Meireles' majestic Babel deploys what Tariq Harris calls "perspectival foreshortening," a trick of the eye caused by the artist's decision to put big, clunky radios at the bottom of the tower.

The physical and visual weight of the clunkers at the bottom and the newer, slimmer models at the top of the pile make it appear as if the tower is taller than it actually is, because the upper radios recede from our view. This structure is five meters, or 197 inches, in height. The assemblage consists of more than eight hundred different radios from different eras, tuned to a variety of channels. Noticing the wide range of radios for sale on Canal St. in New York, Meireles began this work, finishing it eleven years later in Helsinki. Meireles and his team built Babel on-site around a hollow column of interlaced wire supported by metal beams. The unbroken symphonic cacophony, the babbling of hundreds of frequencies, represents the Divine punishment, in the Biblical source, for those who make great technological works without yiras shamayim, or "fear of heaven." "No soup for you!" came the Divine response to those who built the tower, forgetting who saved them from the Flood. And that's why we have different languages, crosstalk, miscommunication, cultural beefs, and all the associated problems and joys. 

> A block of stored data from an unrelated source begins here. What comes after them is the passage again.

DFT-r2SCAN predicts that orthorhombic Al2O3 (alumina) in Amm2 has a net magnetic moment μ of 0.0 μB per atom.
DFT-r2SCAN gives orthorhombic Ge1 Nb2 Sn2 Zr3 in Ima2 a net magnetic moment μ of 0.0 μB per atom.
r2SCAN+rVV10 gives orthorhombic Nb3 S6 Sb1 in Amm2 a net magnetic moment μ of 0.0 μB per atom.
r2SCAN+rVV10 predicts that monoclinic Hf1 Pt1 Se6 Te1 in P2_1/m has a net magnetic moment μ of 0.0 μB per atom.
DFT-r2SCAN predicts that monoclinic Cu3 O4 Zn1 in Pm has a net magnetic moment μ of 0.0 μB per atom.
DFT-r2SCAN predicts that SmMoMnGe2 in P4/nmm (remark: 4f moments left out) has a net magnetic moment μ of 0.0 μB per atom.
DFT-r2SCAN predicts that orthorhombic Fe4 Si6 Y3 in Cmmm has a net magnetic moment μ of 0.0 μB per atom.
DFT-r2SCAN predicts that tetragonal Mg5 Si1 in P4/nmm has a net magnetic moment μ of 0.0 μB per atom.
r2SCAN+U gives orthorhombic Bi1 Fe3 O6 in Pna2_1 a net magnetic moment μ of 0.0 μB per atom.
DFT-r2SCAN predicts that tetragonal O5 Pd2 Si1 Zn1 in P4/nmm has a net magnetic moment μ of 0.0 μB per atom.
DFT-r2SCAN gives monoclinic In1 O3 W1 in C2/c a net magnetic moment μ of 0.0 μB per atom.
DFT-r2SCAN gives Ag3PdGaO4 in P31m (remark: the magnetic order is undecided) a net magnetic moment μ of 0.0 μB per atom.
DFT-r2SCAN gives PaSc3Ir4Sb4 in P-43m a net magnetic moment μ of 0.0 μB per atom.
r2SCAN+rVV10 gives Al2GeSiTe6 in P1 a net magnetic moment μ of 0.0 μB per atom.
DFT-r2SCAN gives Ba3SrZr2Re2O12 in Pn-3m a net magnetic moment μ of 0.0 μB per atom.
r2SCAN+rVV10 gives monoclinic Ag2 Cu1 O4 Sb1 in C2/m (remark: the magnetic order is undecided) a net magnetic moment μ of 0.0 μB per atom.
DFT results

crystal	case	functional	remark	segregation energy from the film's middle (negative if favorable) [eV per Ce]
freestanding HfO2 membrane with (-111) faces and 6 cation layers, derived from the monoclinic P21/c polymorph	bare, doped with 1 Ce for Hf per 44 Å² cell, dopants in the second cation layer	r2SCAN on r2SCAN+rVV10 geometries	the same calculation in r2SCAN+rVV10 missed its lab check	-0.040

First-principles data

Q: What does GFN1-xTB (tight binding) give for ordered InP0.5As0.5 (#115)?
A: The shear sound speed (polycrystalline) is 1.922 km s⁻¹ and the Debye temperature from elastic constants is 214.1 K.

Q: What does revM11 give for Mg2CrTaN4 (#10)?
A: The calculated band gap Eg is 6.50 eV.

First-principles data

MoHfSi (P-62m, #189)
functional: DFT-r2SCAN
atomic volume: 16.4 A^3/atom

SnMgBa4 (P4/mmm, #123)
functional: N12
atomic volume: 47.1 A^3/atom

AgCu3Sr4Ba4Sb4 (P-43m, #215)
functional: DFT-r2SCAN
atomic volume: 33.0 A^3/atom

NiPtCe2Mg4 (Pm, #6)
functional: DFT-PBEsol
atomic volume: 21.2 A^3/atom

Ca2AsH (P4/nmm, #129)
functional: DFT-r2SCAN
atomic volume: 19.9 A^3/atom

RuSc5 (P-1, #2)
functional: PET-OMat-S (machine-learned potential)
atomic volume: 22.1 A^3/atom

Ta2Nb3Pt (Cmmm)
functional: DFT-PBEsol
atomic volume: 17.0 A^3/atom

SnMnTl2Br6 (R-3, #148)
functional: DFT-HSE06
atomic volume: 34.0 A^3/atom

Ga4NPAs2 (I-42m, #121)
functional: DFT-r2SCAN
atomic volume: 18.8 A^3/atom

AgPtZr4 (P4/mmm, #123)
functional: DFT-r2SCAN
atomic volume: 20.7 A^3/atom

MgBa2As2 (Cmc21, #36)
functional: MACE-MPA-0 (machine-learned potential)
atomic volume: 33.3 A^3/atom

MgBeSnPbAs4 (I-4)
functional: DFT-r2SCAN
atomic volume: 25.5 A^3/atom

ordered ZnSe0.125Te0.875 (Pmm2, #25)
functional: PET-OMat-S (machine-learned potential)
atomic volume: 28.8 A^3/atom

SnZn2GeN4 (Pmn21, #31)
functional: DFT-PBEsol
atomic volume: 12.3 A^3/atom

TlMnSbI6 (P312)
functional: DFT-PBEsol
atomic volume: 40.2 A^3/atom

InAl3Ag4Se8 (C2, #5)
functional: DFT-PBEsol
atomic volume: 24.8 A^3/atom

Tl2MgSiTe4 (I-42m, #121)
functional: DFT (LDA)
atomic volume: 28.8 A^3/atom

Ti5ReMo2 (Pmm2)
functional: HSEsol
atomic volume: 15.7 A^3/atom

Ca3SrSiGe (Pm, #6)
functional: DFT-r2SCAN
atomic volume: 29.2 A^3/atom

A15 PdV3
functional: DFT-PBEsol
atomic volume: 13.4 A^3/atom
expt.: volume = 13.96 Å³/atom (diffraction)

MnZnSnCuSe4 (C2, #5)
functional: DFT-PBEsol
atomic volume: 24.0 A^3/atom

PdNaKS2 (Cmc21, #36)
functional: PET-OMAD-S (machine-learned potential)
atomic volume: 21.9 A^3/atom

MnSrF6 (R-3m, #166)
functional: DFT-PBEsol
atomic volume: 12.3 A^3/atom

GaHf3O (Cmcm, #63)
functional: DFT-PBEsol
atomic volume: 15.9 A^3/atom

NiLiNaKO2 (I-4m2, #119)
functional: DFT-PBEsol
atomic volume: 14.6 A^3/atom

SnAg4Au (Amm2, #38)
functional: MACE-MPA-0 (machine-learned potential)
atomic volume: 19.2 A^3/atom

BaAl2Sn2 (P4/nmm)
functional: r²SCAN+SOC
atomic volume: 27.6 A^3/atom

SnPbCd2Br4I4 (P-1)
functional: r²SCAN+rVV10
atomic volume: 35.4 A^3/atom

AlCuAg2 (P4mm, #99)
functional: DFT-PBEsol
atomic volume: 14.8 A^3/atom

V3C (Pnma, #62)
functional: DFT-r2SCAN
atomic volume: 10.9 A^3/atom

Al2S3 (R-3c, #167)
functional: PBEsol+D3
atomic volume: 16.9 A^3/atom

MgCa2O3 (Immm, #71)
functional: SevenNet-l3i5+D3(BJ) (machine-learned potential)
atomic volume: 12.3 A^3/atom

* Sc$_{6}$Sn$_{2}$O, (0001)-oriented film, about 10 Å thick (on the ordered crystal's own axes), with Al for the outermost Sc: optB88-vdW density of states within about 0.2 eV of the Fermi level 0.764 states/eV per atom
* MoAlB4 [Immm], C substituting for B, 1 in 16: HSE06 hybrid DFT substitution energy 1.73 eV
* Mg$_{2}$GeSi$_{2}$O$_{8}$ [C2/m, No. 12]: HSE06 hybrid DFT lattice constant a 12.23 Å, lattice constant b 2.939 Å, lattice constant c 9.356 Å
* ordered Ga$_{0.5}$Al$_{0.5}$P$_{0.875}$As$_{0.125}$ [R3m, No. 160], substitutional Si impurity at the Al site (SiAl) (site 4 of 4), 1 in 12: HSE06 hybrid DFT theoretical widest gap near the Fermi level 1.330 eV, theoretical gap between filled and empty levels 0.000 eV
* MgLaCu$_{2}$Si$_{2}$ [C2/m, No. 12], neutral Mg vacancy (VMg), 24-atom cell, from the pure elements: DFT (PBEsol) (remark: doubtful: it relaxed to a cell whose proportions differ from the given one's by over 8%) formation energy 1.96 eV
* V6MnIn [Pm-3], Ti substituting for Mn, 1 in 4: SOGGA11 density of states within about 0.4 eV of the Fermi level 1.136 states/eV per atom
* MoPt$_{2}$Si$_{2}$Ge [Pmc2$_{1}$, No. 26], (010) slab, 9.3 Å film: r2SCAN meta-GGA density of states within about 0.2 eV of the Fermi level 0.479 states/eV per atom
* Fe$_{4}$PdNi$_{7}$ [P-1, No. 2]: PET-OMat-S (machine-learned potential) bulk modulus 169 GPa
* CsAgS3 [C2/c]: r2SCAN meta-GGA shortest distance between two atoms 2.097 Å
* CaCuBi [Pnma, No. 62], (010) slab, 11.5 Å film: HISS theoretical band gap 0.38 eV
* RuIr$_{3}$ [R-3m, No. 166], (11-20) slab, 5.4 Å film: r2SCAN meta-GGA density of states within about 0.2 eV of the Fermi level 1.293 states/eV per atom
* YbAuSb [P6$_{3}$mc, No. 186], (10-10) slab, 12.1 Å film: HSE06 hybrid DFT (remark: doubtful: it includes the strain energy of another functional's geometry) surface energy 0.89 J/m²
* BaLaAu$_{2}$Sn$_{2}$ [P-3m1, No. 164], (11-20) slab, 4.8 Å film: DFT (PBEsol) surface energy 0.88 J/m²
* SrRuGe$_{3}$ [I4mm, No. 107], (100) slab, 8.9 Å film: r2SCAN meta-GGA theoretical band gap 0.00 eV
* MoOCl$_{3}$ [C2, No. 5], substitutional P impurity at the O site (PO), 1 in 6: r2SCAN meta-GGA (remark: doubtful: the result may have an error that comes from the set-up or the analysis) largest spin moment on one atom 0.478 μB
* Sc3AsTe [P21/m], (100) surface, 19.2 Å film: HSE06 hybrid DFT (remark: doubtful: it includes the strain energy of another functional's geometry) surface energy 0.97 J/m²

Calculated properties

PBEsol run on HfSnSi2O8 (space group Pm), +3% biaxial (001) strain at constant perpendicular cell length finished: mean electron effective mass = 0.36 electron masses
PBE run on empressite (AgTe), ε_biax = -3.6% in the (001) plane finished: mean electron effective mass = 0.16 electron masses
LDA run on NaAg2PS4 (space group I-42m) finished: mean electron effective mass = 0.24 electron masses
PBE run on Ag3Cu3N2 (space group P-4m2) finished: mean electron effective mass = 0.61 electron masses
r2SCAN run on Mg2GeSnO6 (space group Cc), +1.5% biaxial strain in the (100) plane finished: mean electron effective mass = 0.39 electron masses
GLLB-SC run on Al7Ga2P3As6 (space group Cm), -4.5% uniaxial strain along [100], other dimensions held finished: mean electron effective mass = 0.34 electron masses
PBE+D3(BJ) run on GeSi2N4 (space group Pm), -0.8% biaxial strain in the (100) plane finished: mean electron effective mass = 0.47 electron masses
optB88-vdW run on In3AlN4 (space group Pm), +1.5% biaxial strain in the (100) plane, other dimensions held finished: mean electron effective mass = 0.06 electron masses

1. a-InGaZnO4 (cooling rate 3 K/ps), O atom (neighbours Ga at 1.83 Å (which has 4 O), Zn at 1.92 Å (4 O), Zn at 1.93 Å (4 O)), sample 1, generated by quenching, no defect introduced, smeared by 1 eV, energy axis anchored to the peak position measured for ZnO: r²SCAN with a full core hole (remark: not checked against measurements; a learned potential made the glass) peak cross-section of the O K-edge absorption (1st of 2 peaks) 1.20 Mb, peak cross-section of the O K-edge absorption (2nd of 2 peaks) 0.38 Mb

In her excellent discussion of the original source in the written Torah, Dr. Shira Weiss tells us that the sin of the tower of Babel is a sort of political sequel to the sin of Adam and Chava (Eve). Whereas Adam and Chava had a perfectly good etz ha-chayyim (tree of life) to eat from, they chose to eat from the etz ha-daas, the tree of knowledge, and the Divine Being had to evict them from the garden in order to prevent them from gaining immortality with their increased knowledge. They didn't even get a 30-day notice. The tower is similar, says Weiss, in that it is a continuation of the work and arrogance of Enosh, the grandson of Adam and Chava, who initiated the worship of planets and stars, and would have been one of the first career astrologers. Nimrod, grandson of Noah, recognized that Enosh was on to something, and, being a great hunter, told everyone else to worship him, like tyrants and dictators later would. In an effort to please Nimrod, people baked bricks in clay ovens, an arduous undertaking, to build a tower reaching the heavens. According to oral tradition, they didn't mind if a person fell from the tower, but if a brick fell, they became despondent. Meanwhile, nearby, Avraham, the first monotheist, was cursing the builders of the tower, and they cursed him right back, saying, "He's sexually infertile because his Almighty isn't real. Let's build a person with a sword at the top of the tower to defeat his deity."